Curmudgeon's "Opening Times" Column - October 2008
Setting on-trade against off is a false opposition that damages the whole drinks trade
I HAVE SEEN a few comments recently suggesting that the on and off-trades are locked in a titanic battle for the soul of the British drinker. However, for the vast majority of people who enjoy drinking alcohol, their experience will include both drinking it on licensed premises and at home. They may well like visiting pubs from time to time, but may also have a bottle of wine with dinner, or a beer while watching the television, or maybe a few bottles with a barbecue. They have a reasonable expectation that they should be able to buy alcohol for consumption at home in conveniently located outlets offering a good range and competitive prices. Surely this is a false opposition, and in reality the on and off-trades are complementary aspects of the same business.
While the primary aim of “Opening Times” has always been to promote pubs and cask beer, it has also often included features on quality bottled beers to drink at home, and any attempt to discourage this shows a failure to understand how people live their lives today. The attitudes that “I do all my drinking in the pub” and “we never have drink in the house” belong to the 1950s, not the 21st century. The message must be that drinking in the pub is more special, not that drinking at home is bad.
It cannot be denied that there are problems in the off-trade such as below-cost selling and underage sales that need to be dealt with. And I’m not convinced it’s desirable to give a licence to every two-bit corner shop where supervision is likely to be more lax than in a larger or more specialised outlet. But those problems can be addressed, and do not mean that the off-trade as such is an intrinsically bad business. And most of the adults you see indulging in offensive drunken behaviour in the streets will have been drinking in pubs and clubs, not at home, so it cannot be said that the on-trade does not have its problems too.
The attempt to drive a wedge between on and off trade is really a dishonest tactic by the neo-prohibitionists who are opposed to the drinks trade in its entirety, but cunningly seek to attack its weakest points. It would be short-sighted and hypocritical for anyone concerned about the future of pubs to welcome significant curbs on the ability of people to buy alcohol for home consumption, because those restrictions will inevitably end up hitting pubs as well.

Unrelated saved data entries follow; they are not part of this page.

Relaxed crystal structures

Zn3GaRhO6 (R3m), relaxed in r2SCAN:
{"group": "R3m", "cell": {"a": 3.224, "c": 41.031}, "sites": [["Zn", "3a", 0, 0, 0], ["Zn", "3a", 0, 0, 0.1286], ["Zn", "3a", 0, 0, 0.5258], ["Ga", "3a", 0, 0, 0.3976], ["Rh", "3a", 0, 0, 0.2629], ["O", "3a", 0, 0, 0.0644], ["O", "3a", 0, 0, 0.1766], ["O", "3a", 0, 0, 0.3493], ["O", "3a", 0, 0, 0.4461], ["O", "3a", 0, 0, 0.5735], ["O", "3a", 0, 0, 0.9524]]}

BiRhO3 (R3c), relaxed in r2SCAN:
{"group": "R3c", "cell": {"a": 5.692, "c": 13.245}, "sites": [["Bi", "6a", 0, 0, 0], ["Rh", "6a", 0, 0, 0.2323], ["O", "18b", 0.4268, 0.0314, 0.9669]]}

BiRhO3 (Cmcm), relaxed in r2SCAN:
{"group": "Cmcm", "cell": {"a": 3.275, "b": 9.931, "c": 7.493}, "sites": [["Bi", "4c", 0, 0.2615, 0.25], ["Rh", "4a", 0, 0, 0], ["O", "4c", 0, 0.9196, 0.25], ["O", "8f", 0, 0.6285, 0.0292]]}

Ba2BiRhO6 (Fm-3m), relaxed in r2SCAN:
{"group": "Fm-3m", "cell": {"a": 8.449}, "sites": [["Ba", "8c", 0.25, 0.25, 0.25], ["Rh", "4a", 0, 0, 0], ["Bi", "4b", 0.5, 0.5, 0.5], ["O", "24e", 0.2335, 0, 0]]}

Sr2RhSbO6 (R-3), relaxed in r2SCAN:
{"group": "R-3", "cell": {"a": 5.683, "c": 13.49}, "sites": [["Sr", "6c", 0, 0, 0.2488], ["Rh", "3a", 0, 0, 0], ["Sb", "3b", 0, 0, 0.5], ["O", "18f", 0.5596, -0.0086, 0.2494]]}

Ba2RhPaO6 (Fm-3m), relaxed in r2SCAN:
{"group": "Fm-3m", "cell": {"a": 8.407}, "sites": [["Ba", "8c", 0.25, 0.25, 0.25], ["Rh", "4a", 0, 0, 0], ["Pa", "4b", 0.5, 0.5, 0.5], ["O", "24e", 0.2436, 0, 0]]}

Ac2GaRhO6 (R-3), relaxed in r2SCAN:
{"group": "R-3", "cell": {"a": 5.683, "c": 13.577}, "sites": [["Ac", "6c", 0, 0, 0.2498], ["Rh", "3a", 0, 0, 0], ["Ga", "3b", 0, 0, 0.5], ["O", "18f", 0.549, -0.008, 0.249]]}

Relaxed structures from a DFT study of randomly placed Al vacancies in Al3Hf (I4/mmm); D022 structure, 6.2 per 100 lattice sites, or 8% of the Al sites

They can include metastable forms, forms that only their symmetry keeps from distorting, and reference structures, such as a clean host or a free molecule. Many lattices were held, and may come from another functional. Learned potentials proposed many of the starting structures, and made any amorphous part.

A periodic cell (132 Al and 48 Hf atoms), relaxed in PBEsol with the lattice free:
180
Lattice="-7.8609 7.8351 -8.7421 3.9501 11.7493 8.7219 11.7637 3.9323 -8.7046" pbc="T T T"
Al 3.933 13.744 -15.26
Al 1.972 11.796 -15.234
Al 3.904 11.775 -13.073
Hf 1.962 13.733 -13.069
Hf 5.895 13.748 -13.106
Al 7.84 7.855 -12.977
Hf 5.877 9.805 -13.035
Hf 1.826 9.902 -12.968
Al 3.933 15.705 -13.049
Al -1.961 11.643 -11.047
Al 1.961 7.83 -10.882
Al 7.861 9.841 -10.9
Al 3.929 9.851 -10.896
Al 5.888 11.79 -10.903
Al -0.012 13.707 -10.919
Al 7.851 13.736 -10.899
Al 3.952 13.763 -10.881
Al 1.962 15.701 -10.866
Al 5.887 15.706 -10.886
Al 5.883 19.585 -10.854
Al 2.056 11.867 -10.848
Al 3.93 17.659 -10.848
Al 1.974 9.817 -8.879
Al 5.865 5.849 -8.788
Hf -3.915 7.824 -8.765
Hf 7.835 7.847 -8.756
Hf -0.035 7.852 -8.785
Hf 3.957 7.865 -8.775
Al -1.985 9.785 -8.762
Al 5.898 9.842 -8.773
Hf -0.014 11.731 -8.807
Al 9.834 5.915 -8.709
Al -5.887 9.782 -8.684
Al 9.81 9.804 -8.712
Hf 3.945 11.818 -8.651
Hf 7.866 11.787 -8.71
Al 5.913 13.75 -8.656
Hf 3.967 15.686 -8.662
Hf 7.823 15.712 -8.7
Hf 7.838 19.578 -8.684
Al 5.902 21.53 -8.705
Al 1.941 5.907 -8.617
Al 1.957 13.727 -8.62
Al 1.992 17.616 -8.629
Hf 3.931 19.595 -8.613
Al -3.939 5.879 -6.56
Al -0.06 5.921 -6.595
Al 3.972 5.974 -6.556
Al -5.899 7.841 -6.563
Al -1.97 7.824 -6.595
Al 1.952 7.873 -6.579
Al -0.026 9.803 -6.584
Al 3.939 9.802 -6.553
Al 1.919 11.727 -6.568
Al -1.968 11.765 -6.601
Al -0.012 13.695 -6.564
Al 5.985 4.007 -6.535
Al 7.892 5.929 -6.541
Al 5.909 7.87 -6.549
Al 9.838 7.873 -6.525
Al 7.865 9.817 -6.528
Al 11.779 9.806 -6.526
Al 5.922 11.765 -6.515
Al 9.819 11.769 -6.514
Al 7.854 13.722 -6.482
Al 1.954 15.669 -6.538
Al 5.914 15.658 -6.487
Al 9.809 15.681 -6.499
Al -0.057 17.54 -6.538
Al 3.995 17.611 -6.519
Al 7.846 17.639 -6.486
Al 5.91 19.623 -6.476
Al 9.805 19.606 -6.503
Al 4.012 21.626 -6.513
Al 7.857 21.575 -6.494
Al -0.001 3.905 -4.556
Al 3.982 3.936 -4.526
Hf 1.972 5.85 -4.465
Al -3.924 7.834 -4.485
Hf -1.962 5.874 -4.389
Hf 5.953 5.882 -4.374
Al -0.006 7.833 -4.403
Al 3.93 7.837 -4.368
Hf -1.989 9.813 -4.426
Hf 1.947 9.797 -4.394
Al 3.926 11.735 -4.351
Al -3.929 11.798 -4.444
Al -0.02 11.765 -4.394
Hf 1.976 13.707 -4.411
Hf -1.999 13.756 -4.388
Al 3.936 15.676 -4.419
Hf -2.115 17.467 -4.376
Hf 1.949 17.645 -4.429
Al 3.912 19.603 -4.363
Al 7.876 7.846 -4.335
Hf 5.903 9.8 -4.34
Hf 9.828 9.815 -4.312
Al 11.801 11.764 -4.306
Hf 5.899 13.694 -4.292
Hf 9.83 13.708 -4.295
Al -0.005 15.659 -4.35
Al 7.863 15.674 -4.316
Al 11.775 15.671 -4.334
Hf 5.897 17.636 -4.307
Hf 9.809 17.672 -4.267
Al 7.866 11.763 -4.249
Al 7.813 19.645 -4.248
Al 3.91 1.936 -2.296
Al 1.974 3.905 -2.254
Al 1.946 19.62 -2.277
Al 0.027 1.96 -2.228
Al -1.945 3.918 -2.2
Al 0.017 5.872 -2.233
Al 3.941 5.855 -2.244
Al -1.954 7.845 -2.219
Al 1.968 7.83 -2.221
Al 5.901 7.863 -2.196
Al -0.009 9.802 -2.211
Al 3.917 9.791 -2.214
Al -1.961 11.762 -2.211
Al 1.939 11.755 -2.211
Al -3.929 13.722 -2.186
Al 0.002 13.707 -2.197
Al 3.884 13.735 -2.172
Al -1.965 15.641 -2.159
Al 1.956 15.678 -2.183
Al 13.763 15.684 -2.169
Al -3.938 17.613 -2.168
Al -0.003 17.619 -2.229
Al 3.893 17.619 -2.168
Al 11.811 17.614 -2.161
Al 7.846 9.882 -2.108
Al 9.815 11.773 -2.06
Al 7.872 13.678 -2.071
Al 11.791 13.717 -2.117
Al 9.807 15.646 -2.107
Al 5.916 15.655 -2.134
Al 7.838 17.586 -2.122
Al 5.924 9.841 -0.07
Hf 3.885 11.734 -0.059
Hf 0.026 3.926 -0.036
Hf 3.927 3.892 -0.038
Al 1.979 5.877 -0.046
Al 5.885 5.86 -0.049
Hf 0 7.834 -0.021
Hf 3.93 7.841 -0.036
Hf 7.849 7.832 0.001
Al -1.957 9.809 -0.016
Al 1.944 9.787 -0.013
Hf -0.013 11.767 -0.008
Al 5.873 13.639 -0.048
Al -1.982 13.713 0.007
Al 1.952 13.744 -0.011
Hf -0.01 15.678 -0.001
Hf 3.945 15.67 0.038
Hf 11.86 15.71 0.025
Al -1.936 17.629 -0.025
Hf -3.9 19.575 -0.02
Hf 7.969 11.807 0.247
Al 9.883 13.774 0.249
Hf 7.803 15.618 0.184
Al 3.917 5.87 2.146
Al 5.867 7.799 2.136
Al 3.884 9.766 2.141
Al 3.873 13.644 2.142
Al 1.972 3.927 2.166
Al 1.958 7.822 2.163
Al -0.001 9.786 2.186
Al 1.943 11.735 2.18
Al 5.808 11.651 2.173
Al -0.012 13.706 2.201
Al 1.95 15.668 2.151
Hf 9.634 13.541 4.026
Al 7.714 11.611 4.235
Hf 5.947 13.727 4.175
Hf 2.002 5.918 4.37
Hf 2.011 9.747 4.373
Al 3.945 11.74 4.369
Hf 1.975 13.698 4.351
Al 5.898 11.741 6.505

A periodic cell (132 Al and 48 Hf atoms), relaxed in PBEsol with the lattice free:
180
Lattice="-7.8344 7.7909 -8.7666 3.943 11.7178 8.772 11.7406 3.9126 -8.7418" pbc="T T T"
Al 1.954 11.702 -15.265
Al 3.921 13.665 -15.293
Hf 5.879 9.765 -13.082
Al 3.909 11.714 -13.1
Hf 1.951 13.642 -13.106
Hf 5.895 13.676 -13.142
Al 3.938 15.617 -13.094
Al 7.835 7.814 -13.006
Hf 1.883 9.814 -13.033
Al 1.963 7.802 -10.898
Al 3.946 9.782 -10.921
Al 7.843 9.793 -10.921
Al 5.882 11.737 -10.929
Al 2.061 11.791 -10.881
Al 0.014 13.663 -10.93
Al 3.952 13.703 -10.901
Al 7.842 13.682 -10.925
Al 1.99 15.628 -10.905
Al 5.884 15.629 -10.929
Al 3.936 17.58 -10.922
Al 5.895 19.504 -10.9
Al 1.984 9.773 -8.881
Al 5.855 5.801 -8.789
Hf -3.9 7.798 -8.755
Hf 0.02 7.796 -8.753
Hf 3.953 7.818 -8.773
Hf 7.818 7.801 -8.769
Al -1.926 9.736 -8.828
Al 5.893 9.791 -8.798
Hf -3.906 11.688 -8.758
Hf 0.015 11.704 -8.799
Al 9.782 5.855 -8.713
Al -5.889 9.743 -8.66
Al 9.779 9.775 -8.726
Hf 3.945 11.75 -8.679
Hf 7.837 11.757 -8.721
Al 5.871 13.719 -8.655
Hf 3.969 15.718 -8.693
Hf 7.796 15.661 -8.713
Hf 3.942 19.501 -8.691
Hf 7.828 19.483 -8.701
Al 5.903 21.423 -8.711
Hf 7.84 23.4 -8.711
Al 1.969 5.856 -8.593
Al 2.001 13.694 -8.621
Al 5.943 3.893 -6.564
Al -3.908 5.853 -6.565
Al -0.026 5.874 -6.566
Al 4.001 5.892 -6.563
Al 7.846 5.866 -6.55
Al -5.876 7.804 -6.568
Al -1.939 7.801 -6.589
Al 1.98 7.808 -6.555
Al 0.007 9.761 -6.58
Al 3.937 9.758 -6.557
Al -1.931 11.698 -6.586
Al 1.942 11.705 -6.561
Al -0.001 13.66 -6.565
Al 3.994 21.462 -6.556
Al 5.901 7.831 -6.55
Al 9.801 7.829 -6.541
Al 7.839 9.781 -6.547
Al 11.759 9.772 -6.549
Al 5.9 11.727 -6.52
Al 9.799 11.737 -6.538
Al 7.821 13.694 -6.495
Al 1.954 15.642 -6.545
Al 5.867 15.648 -6.485
Al 9.796 15.628 -6.515
Al 3.846 17.64 -6.501
Al 7.839 17.577 -6.48
Al 5.908 19.517 -6.505
Al 9.8 19.526 -6.501
Al 7.853 21.478 -6.49
Al 3.7 19.662 -4.599
Al 4.256 3.587 -4.541
Al 0.001 3.878 -4.524
Hf 2.056 5.712 -4.454
Al -3.893 7.806 -4.485
Al -3.894 11.729 -4.464
Hf -1.949 5.846 -4.376
Hf 5.92 5.837 -4.367
Al 0.042 7.763 -4.388
Al 3.919 7.785 -4.372
Al 7.85 7.805 -4.364
Hf -1.942 9.764 -4.405
Hf 1.956 9.757 -4.385
Hf 9.816 9.765 -4.357
Al 0.001 11.731 -4.376
Al 3.912 11.707 -4.381
Al 11.79 11.721 -4.353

Scottish plans to prevent under-21s buying alcohol in the off-trade are one of the most direct attacks on drinkers’ liberties so far
OF COURSE the most prominent example of this tendency is the proposal by the Scottish government to increase the minimum age for buying alcohol in the off trade from 18 to 21, which may seem superficially tempting to some who think it might give a boost to pubs. However, even if it does lead some people to drink in pubs who otherwise would have done so at home, it’s hard to see that filling pubs with young people intent on getting drunk as cheaply as possible is going to improve the image of the trade. It is also very doubtful whether it will solve the problems it is claimed to address: it will simply drive them underground and transfer the trade from legitimate outlets to black marketeers.
But, regardless of the practicalities, the proposal is objectionable in principle. Alcohol is a legal product, and 18 is regarded as the age of majority for pretty much all practical purposes, so it is a direct attack on the liberties of adults. Can it really be right that a soldier who has been putting his life on the line in Afghanistan returns home to Scotland and is not allowed to buy a bottle of beer to unwind in his own living room?